Where to go: Low tide is best for clamming, and do it in shallow ponds near the shoreline. The sweet spots are along the edges of seagrass.
Why do it: For the taste, of course! Lobster is the ultimate seafood delicacy and a crowd pleaser at any dinner party. And you can’t beat the full view of the ocean life below the waterline. Be on the lookout for colorful reef fish and enjoy the view of coral formations and other unique bottom features.

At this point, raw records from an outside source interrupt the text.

Simulation summary

With DFT (r2SCAN), we obtain for the neutral point defect v_Te (site 3 of 5) in Mg3Cd3STe5 [P3m1] (48-atom host supercell) a mean outward shift of the defect site's first shell of neighbours of -0.310 Å and a largest shift of a host atom of 1.019 Å.
With PET-OMat-S (machine-learned potential), we obtain for a neutral vanadium antisite on the platinum site (site 1 of 4) in VFe2Pt9 [P4/mmm] (48-atom supercell, referenced to the pure elements) a formation energy of -0.62 eV.
With DFT-PBEsol, we obtain for Ge substituting for Ga in YCu3Ga2 [P63/mmc] (1 in 12) a density of states within about 0.4 eV of the Fermi level of 0.426 states/eV per atom.
Calculations on the point defect Cr_Fe in cubic SrFeO3 (sublattice concentration 1/7) with DFT (r2SCAN) yield a substitution energy of -1.46 eV.
Calculations on a (100) slab of V5Pd7 [C2/m] (12.2-Å-thick slab) with MEAM (force field) yield a surface energy of 2.26 J/m².
Calculations on a (001) slab of Sr2TcO4 [I4/mmm] (12.8-Å-thick slab) with DFT (r2SCAN) yield a work function of 1.94 eV.
With DFT (r2SCAN), we obtain for Ga7P6As [Cm] a lattice constant a of 12.85 Å, a lattice constant b of 3.878 Å and a lattice constant c of 11.62 Å.
With DFT (r2SCAN), we obtain for a (10-10) slab of Mg6PtAg2 [P-3m1] (8.1-Å-thick slab) (remark: doubtful: the cells may differ in a second way, such as a distortion that only some of them made, so their differences needn't come from the stated change) a work function of 3.77 eV.
With MS-B86bl, we obtain for the neutral point defect Pt_Si (site 2 of 3) in Ca2RuPt3Si4 [P-4m2] (30-atom host supercell) a density of states within about 0.4 eV of the Fermi level of 0.389 states/eV per atom.
With HISS, we obtain for Mg2WPd9 [P4/mmm] a volume of 15.1 Å³ per atom.
Calculations on the neutral point defect Ga_In in In2Ga3N5 [Imm2] (30-atom supercell, referenced to the pure elements) with DFT (LDA) (remark: doubtful: it includes the strain energy of another functional's geometry) yield a formation energy of -0.96 eV.
With OFR2, we obtain for the neutral point defect Ag_i in Sc3Ag4Ge2 [P31m] (27-atom host supercell) a density of states within about 0.4 eV of the Fermi level of 0.405 states/eV per atom.
With DFT-PBEsol, we obtain for a (10-11) slab of La6Al7 [R-3m] (5.0-Å-thick slab) a surface energy of 1.07 J/m².
With DFT (r2SCAN), we obtain for the point defect Pd_Ta (site 1 of 2) in 4Hb-TaS2 [P63/mmc] (sublattice concentration 1/12) (remark: doubtful: it includes the strain energy of another functional's geometry) a substitution energy of 3.11 eV.
With DFT (r2SCAN), we obtain for the point defect Se_Bi in hexagonal K3Bi [P63/mmc] (sublattice concentration 1/6) a calculated widest gap near the Fermi level of 0.255 eV and a calculated gap between filled and empty levels of 0.000 eV.
Calculations on Cr4FeAl6 [Immm] with PBEsol+DMFT (remark: not the ground state) yield a calculated band gap of 0.00 eV.
With hybrid DFT (HSE06), we obtain for LaLu2NbO7 [Cmcm] a volume of 13.3 Å³ per atom.
Calculations on the point defect Pt_Pd (next to 1 Bi, 7 Pd and 3 Se) in Pd4BiSe [C2/m] (sublattice concentration 1/16) with MACE-MPA-0 (machine-learned potential) yield a substitution energy of 0.36 eV.
With r2SCAN+rVV10, we obtain for the point defect Pb_Ga (site 1 of 8) in Ga8TeSe4S3 [P3m1] (sublattice concentration 1/24) a substitution energy of 1.64 eV.
Calculations on the point defect Pb_Ni in NiSi2 [Fm-3m] (sublattice concentration 1/16) with DFT (LDA) yield a density of states within about 0.4 eV of the Fermi level of 0.375 states/eV per atom.
Calculations on the (101) surface of PtAu4 [I4/m] (10.3 Å film) with hybrid DFT (HSE06) yield a work function of 5.17 eV.
With hybrid DFT (HSE06), we obtain for a (110) slab of ZrRhCuIn [F-43m] (9.1-Å-thick slab) a calculated band gap of 0.00 eV.
With r2SCAN+rVV10, we obtain for the point defect Pb_Bi in SrBi2O4 [R-3m] (sublattice concentration 1/8) a substitution energy of 1.17 eV.
With DFT (r2SCAN), we obtain for a (100) slab of In2GaTe2Se [I4mm] (4.2-Å-thick slab) a mean distance to the nearest neighbour of 2.669 Å, a distance between the film's outermost nuclei of 4.407 Å and a shortest distance between two atoms of 2.404 Å.
Calculations on Zr2CuAuIn2 [P-4m2] with DFT-PBEsol yield a volume of 20.7 Å³ per atom.
Calculations on the point defect P_N in Sr2RhPtN [P4/mmm] (sublattice concentration 1/6) with DFT (r2SCAN) yield a substitution energy of 1.18 eV.
Calculations on Hf5ZrRuS [P1] with PET-OMat-S (machine-learned potential) yield a shear modulus (Hill average) of 47.68 GPa, a Young's modulus (Hill average) of 126.5 GPa, a highest zone-centre vibration of the computed cell of 449.7 cm⁻¹, an energy of mixing from Zr6RuS and Hf6RuS in the P-1 structure of 8.064 meV/atom, a Poisson's ratio (Hill average) of 0.326 and a longitudinal speed of sound in a polycrystal of 4.045 km/s.
With PET-OMat-S (machine-learned potential), we obtain for the neutral point defect v_Co (site 2 of 5) in IrCo5 [Cm] (36-atom supercell, Co-rich conditions) a formation energy of 1.86 eV.
Calculations on the neutral point defect Sn_Ge (next to 3 Si and 1 Sn) in Sn2Si4C3Ge3 [P1] (24-atom supercell, referenced to the pure elements) with DFT (r2SCAN) yield a formation energy of 1.07 eV.
With hybrid DFT (HSE06), we obtain for the neutral point defect v_Zr (16-fold site) in Zr4ZnO2 [P21/m] (28-atom host supercell) a density of states within about 0.4 eV of the Fermi level of 0.360 states/eV per atom.
Calculations on BaCa3Pd2O6 [C2] with DFT (r2SCAN) yield a hole mass (harmonic mean over directions) of 1.746 m_e.
With DFT (r2SCAN), we obtain for the neutral point defect Ir_Al (9-fold site) in LaIr2Al3 [Cmcm] (24-atom host supercell) a mean outward shift of the defect site's first shell of neighbours of -0.017 Å and a largest shift of a host atom of 0.322 Å.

Crystal & Symmetry & Case & Functional & Remark & Result \\
\hline
La7Al4Ge6 (lanthanum aluminum germanide) & Cmmm & - & r2SCAN meta-GGA & - & largest atomic moment 0.19 μB; magnetisation 0.00 T; size of the spin polarisation at Fermi level 0.00 %; lead of parallel spins over the best other order -9 meV per magnetic atom \\
Ni2Pd5O12 (nickel palladium oxide) & P2/m & - & r²SCAN+U & - & density 6.22 g/cm³; energy above competing phases 56 meV/atom \\
W3Rh2SiC & Fd-3m & - & r2SCAN meta-GGA & - & volume 13.1 Å³/atom \\
Cu12Al13Ge3O31(OH) & Pm & - & r²SCAN+U+rVV10 & - & net magnetic moment 0.00 μB/atom \\
Al35CmN36 & P3m1 & - & r2SCAN meta-GGA & - & density 3.69 g/cm³; energy above competing phases 35 meV/atom; cohesive energy 5.79 eV/atom \\
SrNb2O4 (strontium niobium oxide) & Pmmn & - & r2SCAN meta-GGA & - & net magnetic moment 0.00 μB/atom \\
NaSr7Zn8O16 (sodium strontium zinc oxide) & Cm & - & r2SCAN meta-GGA & - & density 5.39 g/cm³; energy above competing phases 22 meV/atom; cohesive energy 4.39 eV/atom; states at Fermi level 0.23 per eV per atom \\
Li5Bi4S9 (lithium bismuth sulfide) & I4/mmm & - & r²SCAN+rVV10 & - & shear modulus 31 GPa; Young's modulus 78 GPa \\
Nb2Se (niobium selenide) & C2/m & - & r2SCAN meta-GGA & - & shear modulus 54 GPa; Young's modulus 141 GPa \\
Ba23HgSb8(BO3)8 & P3m1 & - & r2SCAN meta-GGA & - & formation energy -2.49 eV/atom \\
LuPaO4 & I41/amd & - & r2SCAN meta-GGA & - & shear modulus 91 GPa; Young's modulus 238 GPa \\
Ca2Sc2O5 (calcium scandium oxide) & Cmcm & H interstitial (H_i) & the study of a defect in HSE06 (with r²SCAN's lattice and size correction) & - & defect's donor level by HSE06, below the conduction-band bottom 0.64 eV; defect's acceptor level by HSE06, above the valence-band top 4.28 eV; defect's deepest level by HSE06, from the nearer band edge 0.64 eV; formation energy of interstitial H⁺ at the valence-band top, from H2 gas, by HSE06 -2.36 eV \\
Si2Se3S & I212121 & - & r²SCAN+rVV10 & - & density 3.79 g/cm³; energy above competing phases 42 meV/atom; cohesive energy 3.99 eV/atom \\
LuScTi4Ni8Pd10 & P4/mmm & neutral vacancy on the Ti sublattice (V_Ti), Ti-rich growth conditions & r2SCAN meta-GGA & - & formation energy 4.09 eV \\
Ge5Si3(100) & P-43m & - & r2SCAN meta-GGA & may be polar & surface energy 1.26 J/m2 \\
Li4GeTeSe3 & Pmn21 & - & HSE06 hybrid DFT & - & calculated band gap 2.53 eV \\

DFT results

formula; space group; theory; result
NbReO₆; I4mm; HSE06; calculated smallest direct gap 1.45 eV
CaBe₂Sb₂; P3̄m1; r²SCAN; mean atomic volume 22 Å3/atom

Calculated properties

According to PBE+D3(BJ), Janus SnSSe (P3m1) (at 0.5 GPa) has a lattice constant a of 3.747 Å, a unit-cell edge length c of 5.834 Å, a mass per unit volume of 5.379 g cm⁻³, a mean NN distance of 2.640 Å, a shortest Sn–neighbor distance in the first coordination shell of 2.611 Å and a maximum distance from Sn to its first-shell neighbors of 2.696 Å.
According to PBE, the silver indium chromium oxide AgInCr$_{2}$O$_{8}$ (I-4) (under biaxial strain of +0.8% in the (001) plane) (remark: doubtful) has a lattice constant a of 4.999 Å, a unit-cell edge length c of 11.50 Å, a mass per unit volume of 5.254 g cm⁻³, a mean NN distance of 1.794 Å, a shortest Ag–neighbor distance in the first coordination shell of 2.448 Å and a maximum distance from Ag to its first-shell neighbors of 2.498 Å.
According to PBEsol, NiZnInBi (P3m1) has a lattice constant a of 4.276 Å, a unit-cell edge length c of 5.015 Å, a mass per unit volume of 9.365 g cm⁻³, a mean NN distance of 2.562 Å, a shortest Bi–neighbor distance in the first coordination shell of 2.697 Å and a maximum distance from Bi to its first-shell neighbors of 3.256 Å.
In the lab, unstrained SnO2 (P42/mnm) shows a = 4.74 Å. In the lab, unstrained SnO2 (cassiterite, P42/mnm) shows a density of 6.992 g/cm³ (299 K, X-ray diffraction). At the PBE level, rutile tin dioxide (under biaxial strain of +1% in the (001) plane) shows a lattice constant a of 4.880 Å, a unit-cell edge length c of 3.221 Å, a mass per unit volume of 6.524 g cm⁻³, a mean NN distance of 2.091 Å, a shortest Sn–neighbor distance in the first coordination shell of 2.091 Å and a maximum distance from Sn to its first-shell neighbors of 2.117 Å.
According to PBEsol, Pb2HfRuO6 (#225) has a lattice constant a of 8.023 Å, a mass per unit volume of 10.16 g cm⁻³, a mean NN distance of 2.146 Å, a shortest Ru–neighbor distance in the first coordination shell of 1.962 Å and a maximum distance from Ru to its first-shell neighbors of 1.962 Å.
According to LDA, the Fe-Pt-Ni compound Fe$_{5}$Pt$_{3}$Ni$_{2}$ (P2/m) has a lattice constant a of 6.279 Å, a lattice parameter b of 2.608 Å, a unit-cell edge length c of 7.648 Å, a mass per unit volume of 13.49 g cm⁻³, a mean NN distance of 2.481 Å and a lattice parameter β (conventional cell) of 105.2 deg.
At the PBE level, the barium zirconium titanium oxide Ba$_{3}$ZrTi$_{2}$O$_{9}$ (Amm2) shows a lattice constant a of 4.101 Å, a lattice parameter b of 17.49 Å, a unit-cell edge length c of 5.853 Å, a mass per unit volume of 5.878 g cm⁻³, a mean NN distance of 2.135 Å and a shortest Zr–neighbor distance in the first coordination shell of 2.049 Å.
In the lab, unstrained ZnSiO3 (ilmenite, R-3) shows a density of 5.253 g/cm³ (X-ray density, powder X-ray diffraction). At the PBEsol level, ZnSiO3 (C2/m) (-2.25% uniaxial strain along [010]) shows a lattice constant a of 12.32 Å, a lattice parameter b of 2.755 Å, a unit-cell edge length c of 5.711 Å, a mass per unit volume of 5.025 g cm⁻³, a mean NN distance of 1.766 Å and a shortest Zn–neighbor distance in the first coordination shell of 1.894 Å.
At the PBE+U level, the sodium yttrium vanadium oxide NaYV$_{2}$O$_{6}$ (Pmn2$_{1}$) shows a lattice constant a of 7.692 Å, a lattice parameter b of 5.488 Å and a unit-cell edge length c of 5.243 Å.
According to PBE, Zr$_{2}$HfCN$_{2}$ (C2) (+1.2% [010] uniaxial strain) has a lattice constant a of 5.635 Å, a lattice parameter b of 9.916 Å, a unit-cell edge length c of 5.636 Å, a mass per unit volume of 8.967 g cm⁻³, a mean NN distance of 2.287 Å and a shortest N–neighbor distance in the first coordination shell of 2.273 Å.
According to PBE, the lutetium aluminum oxide LuAl$_{3}$O$_{6}$ (R3) has a lattice constant a of 5.052 Å, a unit-cell edge length c of 13.42 Å, a mass per unit volume of 5.910 g cm⁻³, a mean NN distance of 1.921 Å, a shortest Lu–neighbor distance in the first coordination shell of 2.133 Å and a maximum distance from Lu to its first-shell neighbors of 2.364 Å.
According to PBEsol, the Ta-Os-Fe-Ir compound Ta$_{4}$OsFe$_{2}$Ir (R-3m) has a lattice constant a of 4.404 Å, a unit-cell edge length c of 21.57 Å, a mass per unit volume of 16.75 g cm⁻³, a mean NN distance of 2.683 Å, a shortest Os–neighbor distance in the first coordination shell of 2.672 Å and a maximum distance from Os to its first-shell neighbors of 2.690 Å.
At the PBE level, the Zr-Mn-Bi compound Zr$_{3}$Mn$_{3}$Bi$_{2}$ (R32) (moments aligned ferromagnetically) shows a lattice constant a of 7.864 Å, a unit-cell edge length c of 8.908 Å, a mass per unit volume of 8.944 g cm⁻³ and a mean NN distance of 2.786 Å.
According to PBE, Sn$_{2}$Hf$_{4}$SiGeO$_{16}$ (Pmmm) (-1% [010] uniaxial strain) has a lattice constant a of 6.291 Å, a lattice parameter b of 6.639 Å, a unit-cell edge length c of 6.734 Å, a mass per unit volume of 7.724 g cm⁻³, a mean NN distance of 1.956 Å and a shortest Si–neighbor distance in the first coordination shell of 1.855 Å.
When unstrained ZrS2 (C6 (CdI2 type), P-3m1) is measured, the density is 3.87 g/cm³ (298 K). At the PBEsol level, zirconium disulfide (P2$_{1}$/c) (+0.75% [001] uniaxial strain) shows a lattice constant a of 6.046 Å, a lattice parameter b of 6.326 Å, a unit-cell edge length c of 6.346 Å, a mass per unit volume of 4.309 g cm⁻³, a mean NN distance of 2.519 Å and a shortest Zr–neighbor distance in the first coordination shell of 2.472 Å.
According to PBE, V3Fe8Al (P3m1) has a lattice constant a of 4.661 Å and a unit-cell edge length c of 7.600 Å.
Experimentally, ZnS (P63mc) has a = 3.82, c = 24.96 Å (8H). Experimentally, ZnS (phase not stated) has a density of 4.09 g/cm³ (300 K). At the PBE level, 8H-zinc sulfide (P6$_{3}$mc) shows a lattice constant a of 3.849 Å, a unit-cell edge length c of 25.17 Å, a mass per unit volume of 4.008 g cm⁻³ and a mean NN distance of 2.358 Å.
In the lab, ZrO2 (cubic, Fm-3m) at ambient pressure shows a density of 6.09 g/cm³ (approximate). In the lab, ZrO2 (fluorite, Fm-3m) at ambient pressure shows a = 5.07 Å. At the PBE level, cubic zirconia (at p = 6 GPa) shows a lattice constant a of 5.061 Å, a mass per unit volume of 6.312 g cm⁻³, a mean NN distance of 2.192 Å, a shortest Zr–neighbor distance in the first coordination shell of 2.192 Å, a maximum distance from Zr to its first-shell neighbors of 2.192 Å and a dilatation ΔV/V of -2.369 %.
At the PBEsol level, ordered MgS$_{0.5}$Se$_{0.5}$ (P-4m2) shows a lattice constant a of 4.098 Å, a unit-cell edge length c of 5.783 Å, a mass per unit volume of 2.730 g cm⁻³, a mean NN distance of 2.486 Å, a shortest S–neighbor distance in the first coordination shell of 2.464 Å and a maximum distance from S to its first-shell neighbors of 2.464 Å.
According to PBE, ordered In$_{0.25}$Ga$_{0.75}$As (Cm) (under biaxial strain of +1.6% in the (100) plane) has a lattice constant a of 15.38 Å, a lattice parameter b of 4.205 Å, a unit-cell edge length c of 7.287 Å, a mass per unit volume of 4.986 g cm⁻³, a mean NN distance of 2.533 Å and a shortest As–neighbor distance in the first coordination shell of 2.502 Å.
At the PBE level, PdAu3 (C2/m) (+0.8% biaxial strain in the (100) plane) shows a lattice constant a of 9.479 Å, a lattice parameter b of 2.989 Å, a unit-cell edge length c of 9.986 Å, a mass per unit volume of 16.69 g cm⁻³, a mean NN distance of 2.858 Å and a shortest Pd–neighbor distance in the first coordination shell of 2.856 Å.
According to PBE, the lutetium tantalum niobium oxide Lu$_{2}$TaNbO$_{8}$ (P2) (-1.5% [100] uniaxial strain) has a lattice constant a of 5.023 Å, a lattice parameter b of 5.535 Å, a unit-cell edge length c of 5.295 Å, a mass per unit volume of 8.520 g cm⁻³, a mean NN distance of 1.974 Å and a shortest Lu–neighbor distance in the first coordination shell of 2.252 Å.
According to PBE+U, the thulium gadolinium cobalt phosphide TmGdCo$_{12}$P$_{7}$ (P-6) has a lattice constant a of 9.003 Å and a unit-cell edge length c of 3.580 Å.
At the rev-vdW-DF2 level, Al$_{4}$In$_{2}$N$_{5}$Sb (P3m1) (under biaxial strain of -1% in the (0001) plane) shows a lattice constant a of 3.174 Å, a unit-cell edge length c of 19.74 Å, a mass per unit volume of 5.105 g cm⁻³, a mean NN distance of 2.024 Å, a shortest Sb–neighbor distance in the first coordination shell of 2.759 Å and a maximum distance from Sb to its first-shell neighbors of 2.759 Å.
According to PBEsol, Ni$_{6}$Co$_{2}$Si$_{3}$Ge (P3m1) (at p = 5 GPa) has a lattice constant a of 3.862 Å, a unit-cell edge length c of 9.770 Å, a mass per unit volume of 8.249 g cm⁻³, a mean NN distance of 2.294 Å, a shortest Si–neighbor distance in the first coordination shell of 2.232 Å and a maximum distance from Si to its first-shell neighbors of 2.570 Å.
At the PBE+U level, the cesium silver manganese oxide CsAgMnO$_{3}$ (Cmcm) shows a lattice constant a of 6.131 Å, a lattice parameter b of 11.20 Å and a unit-cell edge length c of 5.676 Å.
According to PBE, ordered NbAs$_{0.5}$P$_{0.5}$ (Cm) (-1.6% [100] uniaxial strain) has a lattice constant a of 11.88 Å, a lattice parameter b of 3.429 Å, a unit-cell edge length c of 10.24 Å, a mass per unit volume of 7.253 g cm⁻³, a mean NN distance of 2.554 Å and a shortest Nb–neighbor distance in the first coordination shell of 2.514 Å.
At the PBEsol level, the hafnium niobium nitride HfNb$_{4}$N$_{5}$ (Immm) shows a lattice constant a of 3.098 Å, a lattice parameter b of 4.362 Å, a unit-cell edge length c of 15.83 Å, a mass per unit volume of 9.629 g cm⁻³, a mean NN distance of 2.181 Å and a shortest Hf–neighbor distance in the first coordination shell of 2.173 Å.
At the PBE+D3(BJ) level, Rb$_{5}$PI$_{2}$ (P4/mmm) (at p = 2 GPa) shows a lattice constant a of 5.590 Å, a unit-cell edge length c of 11.63 Å, a mass per unit volume of 3.253 g cm⁻³, a mean NN distance of 3.397 Å, a shortest P–neighbor distance in the first coordination shell of 3.541 Å and a maximum distance from P to its first-shell neighbors of 3.541 Å.
In the lab, VO2 (P21/c) shows a density of 4.65 g/cm³. According to PBEsol, VO2 (Pnma) has a lattice constant a of 5.867 Å, a lattice parameter b of 3.794 Å, a unit-cell edge length c of 8.400 Å, a mass per unit volume of 2.946 g cm⁻³, a mean NN distance of 1.790 Å and a shortest V–neighbor distance in the first coordination shell of 1.754 Å.
At the PBEsol level, the Mn-Cu compound MnCu$_{3}$ (Cmmm) (-0.75% [010] uniaxial strain) (remark: not the ground state) shows a lattice constant a of 5.184 Å, a lattice parameter b of 7.098 Å, a unit-cell edge length c of 2.591 Å, a mass per unit volume of 8.554 g cm⁻³, a mean NN distance of 2.551 Å and a shortest Cu–neighbor distance in the first coordination shell of 2.551 Å.
According to PBE, the Ta-Ni-Al compound TaNiAl$_{2}$ (I-4m2) (-3% [001] uniaxial strain) has a lattice constant a of 3.847 Å, a unit-cell edge length c of 7.922 Å, a mass per unit volume of 8.315 g cm⁻³, a mean NN distance of 2.721 Å, a shortest Ta–neighbor distance in the first coordination shell of 2.721 Å and a maximum distance from Ta to its first-shell neighbors of 2.761 Å.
Calculated properties

hcp Ru (10-13)[1-210] symmetrical tilt grain boundary containing P, substituting for Ru, 2.25 solute atoms per nm² by LAK + Landauer transport (remark: the same calculation in r2SCAN missed its lab check on pure metals' clean boundaries; may not be converged) -> excess specific resistance relative to the clean boundary 0.143 fΩ m², specific resistance 0.461 fΩ m², mean electron reflection probability 44.9 %, area-normalised Landauer conductance, G/A 0.9725 ×10¹⁵ S/m²
tungsten substituted for silicon at the (110) twin boundary in MnP-structured NiSi, 1.47 solute atoms per nm² by LAK + Landauer transport (remark: the same calculation in r2SCAN missed its lab check on pure metals' clean boundaries; may not be converged) -> excess specific resistance relative to the clean boundary 0.39 fΩ m², specific resistance 1.57 fΩ m², mean electron reflection probability 48.5 %, area-normalised Landauer conductance, G/A 0.3083 ×10¹⁵ S/m²
interstitial O at an asymmetric Σ75 (3 -4 0)/(2 -11 10) GB in fcc Ir, 52.2°, site ranked 3 of 132 from the most stable by a learned potential, 0.9 solute atoms per nm² by LAK + Landauer transport (remark: the same calculation in r2SCAN missed its lab check on pure metals' clean boundaries) -> excess specific resistance relative to the clean boundary 0.077 fΩ m², specific resistance 0.693 fΩ m², mean electron reflection probability for incidence from the (3 -4 0) grain 58.3 %, mean electron reflection probability for incidence from the (2 -11 10) grain 57.6 %, area-normalised Landauer conductance, G/A 0.8366 ×10¹⁵ S/m²
Ag at the Σ5 (210)[001] symmetric tilt grain boundary in fcc Rh, substituting for Rh, 1.24 solute atoms per nm² by r2SCAN + Landauer transport (remark: this method missed its lab check on pure metals' clean boundaries; may not be converged) -> excess specific resistance relative to the clean boundary 0.043 fΩ m², specific resistance 0.352 fΩ m², mean electron reflection probability 45.3 %, area-normalised Landauer conductance, G/A 1.288 ×10¹⁵ S/m²
Si at the Σ3 symmetric tilt GB (coherent twin, plane (112), axis [1-10]) in bcc Mo, substituting for Mo, 8.22 solute atoms per nm² by LAK + Landauer transport (remark: the same calculation in r2SCAN missed its lab check on pure metals' clean boundaries; may not be converged) -> excess specific resistance relative to the clean boundary 0.702 fΩ m², specific resistance 1.38 fΩ m², mean electron reflection probability 61.4 %, area-normalised Landauer conductance, G/A 0.4453 ×10¹⁵ S/m²
Mg at the Σ3 (112)[1-10] symmetric tilt grain boundary in fcc Cu, substituting for Cu, 3.19 solute atoms per nm² by PBEsol + Landauer transport (remark: the same calculation in r2SCAN missed its lab check on pure metals' clean boundaries; may not be converged) -> excess specific resistance relative to the clean boundary 0.045 fΩ m², specific resistance 0.149 fΩ m², mean electron reflection probability 14.4 %, area-normalised Landauer conductance, G/A 0.9659 ×10¹⁵ S/m²
substitutional S on Al sites at the Σ3 (111)[1-10] STGB in CsCl-structured RuAl, 1.62 solute atoms per nm² by PBEsol + Landauer transport (remark: the same calculation in r2SCAN missed its lab check on pure metals' clean boundaries; may not be converged) -> excess specific resistance relative to the clean boundary -0.13 fΩ m², specific resistance 1.37 fΩ m², mean electron reflection probability 65.4 %, area-normalised Landauer conductance, G/A 0.4784 ×10¹⁵ S/m²
S_Cu substitution at the (101)[010] STGB in θ-CuAl2, 1.08 solute atoms per nm² by LAK + Landauer transport (remark: the same calculation in r2SCAN missed its lab check on pure metals' clean boundaries; a lower structure of the clean boundary exists; may not be converged) -> excess specific resistance relative to the clean boundary 0.145 fΩ m², specific resistance 0.822 fΩ m², mean electron reflection probability 44.0 %, area-normalised Landauer conductance, G/A 0.5357 ×10¹⁵ S/m²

What you need: What you don’t need are expensive and bulky lobster traps. We’ll focus on what you need for harvesting spiny lobster, which are the most popular throughout Florida. If you are scuba certified and have the gear, you’re already set. If not, you can catch lobster using snorkel gear. Beyond the snorkel, fins and mask, the basic necessities include Kevlar gloves, a catch net, lobster measuring gauge and tickle stick. You put the tickle stick into a hole and tap the lobster on the backside to flush it out.
Where to go: Spiny lobsters hide under rocks, ledges, bridge pilings, coral outcroppings and holes. Generally, the most ideal areas are shaded. Before the season begins, you can scout such areas using your fishfinding electronics and mark potential areas using GPS waypoints.
Why do it: No experience is necessary, and little effort is required to make it fun. You have a lot of cooking options. You can make crab cakes, dips and salads—or hold what makes crabbing most rewarding, the crab boil!
What you need: You can go set out crab pots or go “chicken necking.” All it takes are 15- to 18-foot lengths of medium weight cotton or nylon string, 1-oz. weights and a pack of chicken necks. Tie the weight to one end of the string, and above that, the chicken necks. Crabbing is best at low tide. Throw the baited end of the rig into the shallows and tie the string to the boat. When you feel a nibble or when the line is pulled tight, gently and slowly pull the line out. With the crab near the boat, scoop it up with a dip net and drop inside the cooler.
Where to go: Blue crab are the most common and are found in coastal lagoons and estuaries from Canada southward and into the entirety of the Gulf of Mexico. There, you will also find stone crab and northward to the coastal Carolinas and Virginia. The buoys of crab pots are a tipoff that an area is productive for crabbing.